Venezuela's PDVSA cuts output at crude upgrader, key fields as inventories rise

FILE PHOTO: A state oil company PDVSA's logo is seen at a gas station in Caracas, Venezuela May 17, 2019. REUTERS/Ivan Alvarado

(Reuters) - Venezuela’s state-run oil company Petroleos de Venezuela [PDVSA.UL] has halted operations at the Petropiar crude upgrader and stopped crude transport from its Petrosinovensa and Petromonagas projects, according to four people familiar with the matter and documents seen by Reuters.

The Petropiar upgrader, part of a joint venture with Chevron Corp that converts extra-heavy crude from the Orinoco oil belt into exportable grades, halted last Thursday due to high inventories, according to a document seen by Reuters and a person familiar with the matter.

Production at the Orinoco belt itself, home to one of the largest reserves of heavy crude in the world, has fallen to just 100,000 barrels per day (bpd) as collapsing exports due to U.S. sanctions on PDVSA prompt a spike in domestic inventories, according to oil workers union leader Ivan Freites and a second person who spoke on the condition of anonymity.

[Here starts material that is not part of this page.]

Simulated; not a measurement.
{"reaction": "Al(CH3)2Cl + SiCl2 → Al(SiCl3)(CH3)2", "what": "Insertion in the gas: SiCl2 inserts into the Al–Cl bond.", "about": "One reaction of two uncharged molecules in the gas. The first is a precursor for atomic layer or chemical vapour deposition, a fragment of one or the product of its earlier exchanges, and the other a co-reactant, etchant, by-product or radical that it may meet. Such reactions run where doses overlap, and are only analogues of those on a surface. The reaction was listed by rule, so the same pair may react faster in another way, and its molecules may never have been made. Each is taken as a monomer, though some, such as BH3 and many of Al's, dimerise. Formulas show which atoms are joined, and no multiple bonds.", "method": {"program": "PySCF 2.15.1, in Gaussian basis sets with density fitting. Elements beyond Kr have scalar-relativistic core potentials, and lighter ones no relativity.", "search": "The learned potential OrbMol-v2 searched each molecule's shapes, conformers and spins. It sought the path from random guesses with the bonds half made, and by drawing the free molecules together, and followed each saddle down on both sides. Isomers of one complex are taken to interconvert freely.", "structures": "The lowest few forms of each molecule and the lowest path's saddles were relaxed in ωB97X-D3(BJ), in def2-TZVP with def2-SVP on C and H. So were that path's intermediates, and the reactants' complex and the deepest one where the potential binds them by over 34 kJ/mol, in one whole spin. That functional also gave the harmonic vibrations (by finite differences), the dipoles, the Hirshfeld charges and the Mayer bond orders.", "energies": "Single points on those structures in def2-TZVPD, with no counterpoise correction. ωB97M-V is the main method, and each molecule has the spin that is lowest in it. Open shells are unrestricted, and so is a singlet saddle or d complex where ωB97X-D3(BJ) finds that lower. Those states were tested for stability only in that functional, from which the others start. r²SCAN has no exact exchange, and usually puts barriers too low. Spin–orbit coupling is left out, but for the levels of free O, OH and halogen atoms, which are from separate first-order PBE0 runs in our DFT code.", "CCSD(T)": "On restricted Hartree–Fock orbitals with a frozen core, in def2-TZVPP, plus MP2's change on going to def2-QZVPP. It isn't extrapolated to a complete basis. Transition metals' outer s and p shells, and the d shells of Ga to Br and In to I, are correlated in these valence bases with no counterpoise correction, which overbinds their saddles and complexes (by 9 to 26 kJ/mol, or 16 to 39%, in three tests in MP2).", "thermal_terms": "Ideal gases at 1 bar, of rigid rotors with unscaled harmonic vibrations, each in one conformer. The entropy of modes under about 100 cm⁻¹ is damped by Grimme's formula. All the methods share these terms.", "rates": "Transition-state theory from the free reactants over each saddle, with Eckart's tunnelling. That is in series with their meeting, as hard spheres 5 Å across, and with the products' parting, by detailed balance with such a meeting (or for a single product, with its falling apart at kT/h). They're forward rates, in the limit of high pressure, with any complex in a steady state. An error of 10 kJ/mol changes one eightfold at 300 °C. The shared entropies' error can be tenfold too, and isn't in the spread."}, "known_errors": ["Against measurements on small molecules, ωB97M-V missed three of our five marks. Its reaction enthalpies are off by 7 kJ/mol on average (8%) in 27 cases with no transition metal, which passed, and by 20 (24%) in 14 with one, which missed. Its 16 rates of abstraction are off threefold on average, which passed. Its 12 other rates are off twentyfold, and their changes between like cases by 106%, which missed. The worst are its only two of transition metals: Ti(NMe2)4 with NH3 is ten million times too slow, for no known reason, and Fe(CO)4 with H2, which changes spin, 20,000 times too fast. Its 20 activation energies are off by 7 kJ/mol (42%), which missed. In that order CCSD(T), which lacks that Ti case, is off by 6%, 16%, elevenfold, eightfold and 21%. Four more cases have no calculated rate. Nearly all the rates are of silanes and germanes, and none is of Mo, W, Ru, Rh or Ir, nor of an exchange between centres, a silylation, an addition to an oxo or a transfer of O.", "In 47 random cases with a rate, most of them small, a separate search from other random starts gave one over ten times higher in 1 (2%), by 300,000 times, and over ten times lower in 2."], "molecules": {"Al(CH3)2Cl": {"spin": "singlet", "reacting_bonds": ["Al–Cl 2.11 Å, order 1.14"], "charges_e": ["Al +0.58"], "dipole_D": 2.18, "symmetry_number": 2}, "SiCl2": {"spin": "singlet", "dipole_D": 0.89, "symmetry_number": 2}, "Al(SiCl3)(CH3)2": {"spin": "singlet", "reacting_bonds": ["Al–Si 2.44 Å, order 0.79", "Si–Cl 2.06 Å, order 1.15"], "charges_e": ["Al +0.52", "Si +0.19"], "dipole_D": 3.38, "symmetry_number": 2}}, "the_parted_bond_in_the_product": "Al–Cl 3.76 Å, order 0.04", "reaction_enthalpy_at_298_K_kJ_mol": {"ωB97M-V": -61.9, "PW6B95-D3(BJ)": -73.3, "PBE0-D3(BJ)": -90.8, "r²SCAN-D4": -86.1, "CCSD(T)": -71.4, "range": "28.9 kJ/mol, 38% of their mean size", "signs": "agree"}, "of_which_zero_point_kJ_mol": 5.0, "reaction_entropy_at_298_K_J_mol_K": -166.0, "ωB97M-V_reaction_free_energy_at_1_bar_kJ_mol": {"100 °C": 1.0, "200 °C": 18.9, "300 °C": 36.8, "400 °C": 54.7}, "paths": [{"whole_spin": "singlet", "tries": 64, "path": "The lowest found. A lower one may exist.", "stages": [{"no_barrier": "On the potential the free reactants can fall together into the product with no barrier. ωB97X-D3(BJ) single points at 26 places on that approach, from +1 to -96 kJ/mol over those molecules in their lowest spins, show none over 4 kJ/mol, though one between two of them wouldn't show, and that functional and basis tend to bind more than ωB97M-V does."}], "lowest_complexes_found": [{"what": "the reactants' complex", "enthalpy_over_the_free_reactants_at_298_K_kJ_mol": {"ωB97M-V": -81.7, "PW6B95-D3(BJ)": -87.2, "PBE0-D3(BJ)": -91.0, "r²SCAN-D4": -86.0, "range": "9.3 kJ/mol, 11% of their mean size", "signs": "agree"}, "entropy_at_298_K_J_mol_K": -176.7, "parting": ["Al–Cl 2.31 Å, order 0.60"], "forming": ["Al–Si 3.29 Å, order 0.02", "Si–Cl 2.33 Å, order 0.68"], "other_bonds_between_the_two": ["Al–Cl 2.31 Å, order 0.60"], "charge_on_the_first_reactants_atoms_e": 0.01}]}], "rates": {"no_saddle": "The methods enter only by the reaction's free energy, so their agreement says nothing of the rate's error.", "°C": [100, 200, 300, 400], "log10_rate_constant_cm3_per_molecule_and_s": {"ωB97M-V": [-9.5, -9.5, -9.7, -10.2], "PW6B95-D3(BJ)": [-9.5, -9.4, -9.4, -9.6], "PBE0-D3(BJ)": [-9.5, -9.4, -9.4, -9.4], "r²SCAN-D4": [-9.5, -9.4, -9.4, -9.4], "CCSD(T)": [-9.5, -9.4, -9.5, -9.7], "range": [0.0, 0.1, 0.3, 0.8]}, "ωB97M-V_log10_chance_per_collision": [0.0, 0.0, -0.3, -0.8], "ωB97M-V_limited_at_300_°C_by": "the reactants' meeting, so this is only a ceiling, and the need to line up can make the real rate far lower"}, "doubts": ["A single product has to lose its energy in collisions, so at a reactor's low pressure the rate can be far lower, or the product may fall apart in another way."], "run_times": ["search over shapes, conformers and spins, with the learned potential OrbMol-v2, 3 runs (3 to 13 atoms): 10 to 28 s each on 4 vCPUs (AMD EPYC).", "ωB97X-D3(BJ) relaxations and vibrations, and single points in four functionals, in PySCF, 2 runs (3 to 10 atoms): 74 to 141 s each on 4 vCPUs (AMD EPYC).", "ωB97X-D3(BJ) relaxations and vibrations, and single points in four functionals, in PySCF (13 atoms): 745 s on 8 vCPUs (AMD EPYC).", "search for a reaction's path, with the learned potential OrbMol-v2 (13 atoms): 249 s on 16 vCPUs (AMD EPYC).", "ωB97X-D3(BJ) single points along a path, in PySCF (13 atoms): 223 s on 8 vCPUs (Intel Xeon).", "ωB97X-D3(BJ) relaxation of a complex, its vibrations, and single points in four functionals, in PySCF (13 atoms): 728 s on 8 vCPUs (AMD EPYC).", "CCSD(T) in a triple-zeta basis, and MP2 in that and a quadruple-zeta one, in PySCF (10 atoms): 167 s on 8 vCPUs (AMD EPYC).", "CCSD(T) in a triple-zeta basis, and MP2 in that and a quadruple-zeta one, in PySCF (3 atoms): 32 s on 4 vCPUs (AMD EPYC).", "CCSD(T) in a triple-zeta basis, and MP2 in that and a quadruple-zeta one, in PySCF (13 atoms): 1,254 s on 16 vCPUs (Intel Xeon)."]}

The Orinoco belt had been producing around 400,000 bpd in April and 300,000 bpd in early May, according to documents seen by Reuters.

“This is very serious, these are levels we have not seen before in Venezuela,” Freites said.

Chevron deferred comment to PDVSA, which did not respond to a request for comment.

With storage tanks nearing capacity, PDVSA last Friday halted crude pumping from Petrosinovensa and Petromonagas, two of the most productive projects in the Orinoco belt, to the facilities where the crude is blended into exportable grades according to a document seen by Reuters.

Petrosinovensa, which regularly produced upwards of 80,000 bpd earlier this year, produced just 16,000 bpd on Friday, according to a document seen by Reuters.